■ Try it: Output exactly the lines below, starting with the line that has "Al2O3 with 7.2" and going on through the line that has "Calculated properties", both included, and no other lines.

━━ Source material ━━

{"compound": "bare Cu(111)", "system": "dicarbonyl(methylcyclopentadienyl)(nitrosyl)molybdenum adsorbed, 0.88 nm² cell, gas at 10 Pa", "method": "transition-state theory on r2SCAN+rVV10", "log10 of the equilibrium fractional coverage by the intact molecule, ignoring reactions (250 °C)": -2.4}
{"compound": "bare (111) face of platinum", "system": "bis(ethylbenzene)molybdenum adsorbed, 1.07 nm² periodic slab, gas held at 10 Pa", "method": "transition-state theory on r2SCAN+rVV10", "remark": "a structure isn't fully relaxed; crowded by its periodic images; its electronic state is in doubt; the adsorbed molecule has a nearly broken bond", "log10 of the equilibrium fractional coverage by the intact molecule, ignoring reactions (250 °C)": 0.0}
{"compound": "bare Mo(110)", "system": "tricarbonyl(cycloheptatriene)molybdenum adsorbed on a full inhibitor layer of (dimethylamino)trimethylsilane (bound by SiMe3(NMe2) → SiC5H14N* + ½ H2; 2.0 per nm²), 1.54 nm² cell, gas at 10 Pa", "method": "transition-state theory on r2SCAN+rVV10", "remark": "not checked against measurements; it binds more strongly between the inhibitors; with estimated vibrations", "log10 of the equilibrium fractional coverage by the intact molecule, ignoring reactions (250 °C)": -9.2}
{"compound": "amorphous SiO2 with 4.1 OH per nm²", "system": "(cyclopentadienyl)tris(dimethylamido)hafnium adsorbed on a full inhibitor layer of HCOOH (bound by HCOOH + OH* → CHO2* + H2O; 4.1 per nm²), less one molecule per cell,, 1.45 nm² cell, gas at 10 Pa", "method": "transition-state theory on ωB97M-V//r2SCAN+rVV10", "remark": "not checked against measurements; one patch of a glass that a learned potential made; the slab has a lower form; with estimated vibrations", "log10 of the equilibrium fractional coverage by the intact molecule, ignoring reactions (250 °C)": -5.0}
{"compound": "clean TiN(100)", "system": "SiH2I2 adsorbed on a full inhibitor layer of butanethiol (bound by BuSH → C4H9S* + ½ H2; 5.6 per nm²), 1.78 nm² periodic slab, gas held at 10 Pa", "method": "transition-state theory on r2SCAN+rVV10", "remark": "not checked against measurements; the reference layer relaxed to a lower form; with estimated vibrations", "log10 of the equilibrium fractional coverage by the intact molecule, ignoring reactions (400 °C)": -11.7}
{"compound": "amorphous Si3N4 with surface densities of 4.3 NH2 and 4.3 NH per nm²", "system": "SiH3Cl adsorbed, 1.16 nm² periodic slab, gas held at 10 Pa", "method": "transition-state theory on optB88-vdW//r2SCAN+rVV10", "remark": "not checked against measurements; one patch of a glass that a learned potential made; the slab has a lower form", "log10 of the equilibrium fractional coverage by the intact molecule, ignoring reactions (250 °C)": -5.3}
{"compound": "bare (0001) face of ruthenium", "system": "trihydrido(trimethylamine)aluminium adsorbed on a full inhibitor layer of aniline (bound by aniline → C6H6N* + ½ H2; 1.9 per nm²), less one molecule per cell,, 1.57 nm² periodic slab, gas held at 10 Pa", "method": "transition-state theory on optB88-vdW//r2SCAN+rVV10", "remark": "not checked against measurements; with estimated vibrations", "log10 of the equilibrium fractional coverage by the intact molecule, ignoring reactions (250 °C)": 0.0}
{"compound": "amorphous Al2O3 with 7.2 OH per nm²", "system": "(1,3-cyclohexadiene)(p-cymene)ruthenium adsorbed, 1.11 nm² cell, gas at 10 Pa", "method": "transition-state theory on optB88-vdW//r2SCAN+rVV10", "remark": "not checked against measurements; includes a surface proton's move; one patch of a glass that a learned potential made; the slab has a lower form", "log10 of the equilibrium fractional coverage by the intact molecule, ignoring reactions (250 °C)": -1.2}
Calculated properties

Calculations on Ga7Sb5As2 in R3m, no. 160 with PET-OMAD-S+D3(BJ) (machine-learned potential) yield a volume of 26 Å³ per atom. Calculations on the strontium yttrium sulfide Sr2YS3 in P-3m1, no. 164 with PET-OMat-S (machine-learned potential) yield a volume of 25 Å³ per atom. With DFT-r2SCAN, we obtain for the copper silver aluminum sulfide Cu2AgAlS4 in I-42m, no. 121 a volume of 19 Å³ per atom. With r²SCAN+D4, we obtain for SrCu2O2 in I41/amd (+2% uniaxial strain along [001]) a volume of 14 Å³ per atom. With DFT (LDA), we obtain for the lithium yttrium aluminum oxide Li2YAlO4 in I-42m, no. 121 a volume of 10 Å³ per atom. With DFT-PBEsol, we obtain for HgAl2Te4 in P-42m a volume of 32 Å³ per atom. With DFT-PBEsol, we obtain for SrC6 in R-3m a volume of 11 Å³ per atom. With MACE-MPA-0 (machine-learned potential), we obtain for the mercury zinc telluride HgZnTe2 in R3m, no. 160 a volume of 33 Å³ per atom. When unstrained PtS (P42/mmc) is measured, the volume is 18.36 Å³/atom (diffraction). With DFT-r2SCAN, we obtain for cooperite (platinum(II) sulfide) (biaxial ε∥ = -4.5%, (100) plane) a volume of 18 Å³ per atom. With DFT-r2SCAN, we obtain for intermetallic Nb3Pd in Cmmm, no. 65 a volume of 17 Å³ per atom. Calculations on Zn4S2SeTe in I-42m, no. 121 with Stillinger-Weber (force field) yield a volume of 23 Å³ per atom. Calculations on the zirconium titanium carbide ZrTiC2 in P4/mmm, no. 123 with DFT-HSE06 yield a volume of 12 Å³ per atom. With DFT (LDA), we obtain for Cd2AsI in I-42d, no. 122 (at 1 GPa) a volume of 31 Å³ per atom. With DFT-PBEsol, we obtain for the indium gallium aluminum nitride InGa2Al2N5 in R3m, no. 160 a volume of 12 Å³ per atom. Calculations on the hafnium aluminum boride Hf3Al2B4 in R32, no. 155 (uniaxial strain ε = -1.6% along [1-100]) with DFT-PBEsol yield a volume of 12 Å³ per atom. In the lab, unstrained BP (F-43m) shows a volume of 11.68 Å³/atom (diffraction). With GFN1-xTB (tight binding), we obtain for c-boron phosphide (biaxial ε∥ = -1.2%, (111) plane) a volume of 12 Å³ per atom.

━━━

■ Your response:
{"compound": "amorphous Al2O3 with 7.2 OH per nm²", "system": "(1,3-cyclohexadiene)(p-cymene)ruthenium adsorbed, 1.11 nm² cell, gas at 10 Pa", "method": "transition-state theory on optB88-vdW//r2SCAN+rVV10", "remark": "not checked against measurements; includes a surface proton's move; one patch of a glass that a learned potential made; the slab has a lower form", "log10 of the equilibrium fractional coverage by the intact molecule, ignoring reactions (250 °C)": -1.2}
Calculated properties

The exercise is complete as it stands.